WHAT IS EXPECTED ▸ According to the article on taking over an orphan fantasy team, what did the writer rename one orphan team this year?

SOURCE DOCUMENT ▸
Determine rival managerial and trade styles
As discussed in our dynasty trade approach piece, determining your rival’s managerial and trade styles will go a long way toward setting you up for long-term success. All negotiations and relationships require some sort of psychological manipulation. In order to do this to the best of your ability, a knowledge of your rivals’ personality and value systems is essential.

Send out feelers, open dialogue
Once you take over a team, it is a good idea to engage the rest of the owners by way of a message in the league chat. Send out some feeler offers for players you have some interest in, and also message the owners to open dialogue. Be proactive in determining what players or picks may be on the table in discussions.

State intentions re: buyer or seller
Once you take over an orphan and have already introduced yourself to rival owners, it is a good idea to state your intentions in your league chat. You can state if you are planning to be a buyer or a seller. This can help ward off unwanted offers if you are buying as opposed to selling. Some teams will even change their name to reflect this status. One orphan I took over this year I changed the team name to ‘Fire Sale.’ We had another owner take over a team in two separate leagues, and he named his teams ‘Make Trades with Me.’ and ‘Rebuilding 2019.’ Names like these will signal your intent to anyone who may have missed your initial message to the league. It also serves as a reminder weeks down the line for owners who may have simply forgotten what mode you were in.

Play humble
The last thing any fantasy owner likes or respects is someone acting like they know it all. Not many like arrogance, so it is wise to be careful not to come off that way in trade discussions. There are some owners who feel that their knowledge is superior to that of the entire league’s and are not afraid to act as such. This often backfires as it can affect how someone deals with you in future trade discussions. It is often wiser to pretend that you have a knowledge deficit in order to get a better understanding of your rivals’ own depth of knowledge. Letting your opponents underestimate you is something you can look to exploit down the line.  

Make your roster your own
This is probably the most obvious strategy. Once you take over a team, the impetus is to make the roster your own. Unfortunately, this may not always be possible if the rival managers in your league have conflicting trade styles or are in similar selling or acquisition modes. On some occasions, you may find that despite a roster full of assets, you may not be able to make any trades due to all of the top talent being concentrated on three of the other 11 teams. As such, it is important to ensure the league in question has some semblance of a competitive balance. Severe roster disparities can result in your retool becoming a multi-year process. This is fine if you are playing in a free league or have the first year comped. However, it can be a sign to stay away if it is a cash league. This is why the draft is often where you will find you are able to make the biggest improvements to your team. Be aggressive where needed.

DATA EXTRACT ▸
# Learned estimates of DFT results for materials that may not exist

Crystal, Functional, Conduction offset (film less substrate) [eV]
MgB9N(0001) (R-3m) grown on Y2MoO6(010) (C2/c), ML-r2SCAN+rVV10 with HSE06 band edges, 1.05
Pnma GeSe(100) on Pn-3m SiC2N4(110), ML-r2SCAN+rVV10 with HSE06 band edges, -1.97
P63/mmc CuScO2(11-22) on P3121 Se(10-10), ML-r2SCAN+rVV10 with HSE06 band edges, 2.24
HfZrO4(001) (P-1) [baddeleyite (001)] grown on Xe(111) (Fm-3m), ML-r2SCAN+rVV10 with HSE06 band edges, -1.68
Si3N4(10-10) (P31c) grown on LaRhO3(110) (Pnma), ML-r2SCAN+rVV10 with HSE06 band edges, 4.09
BiOF(001) (P4/nmm) grown on ZrO2(110) (Fm-3m), ML-r2SCAN+rVV10 with HSE06 band edges, -1.69
"BaO(100) (Fm-3m) grown on ZnIn2Se4(001) (I-4), coincidence cell 2", ML-r2SCAN+rVV10 with HSE06 band edges, 0.74
SrTiO3(110) (Pm-3m) grown on Ag3AsS4(010) (Pmn2_1), ML-r2SCAN+rVV10 with HSE06 band edges, 0.54
"Ba4As2O(001) (I4/mmm) grown on NaI(100) (Fm-3m), coincidence cell 2", ML-r2SCAN+rVV10 with HSE06 band edges, -1.17
TaRuSb(110) (F-43m) grown on Au2O3(010) (Fdd2), ML-r2SCAN+rVV10 with HSE06 band edges, -0.27
Mg3P2O8(011) (P2_1/c) grown on Ba2BiSbO6(10-11) (R-3), ML-r2SCAN+rVV10 with HSE06 band edges, 1.22
BiOCl(001) (P4/nmm) grown on Cu2SiS3(010) (Cc), ML-r2SCAN+rVV10 with HSE06 band edges, -1.61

FINISHED EXERCISE ▸ Fire Sale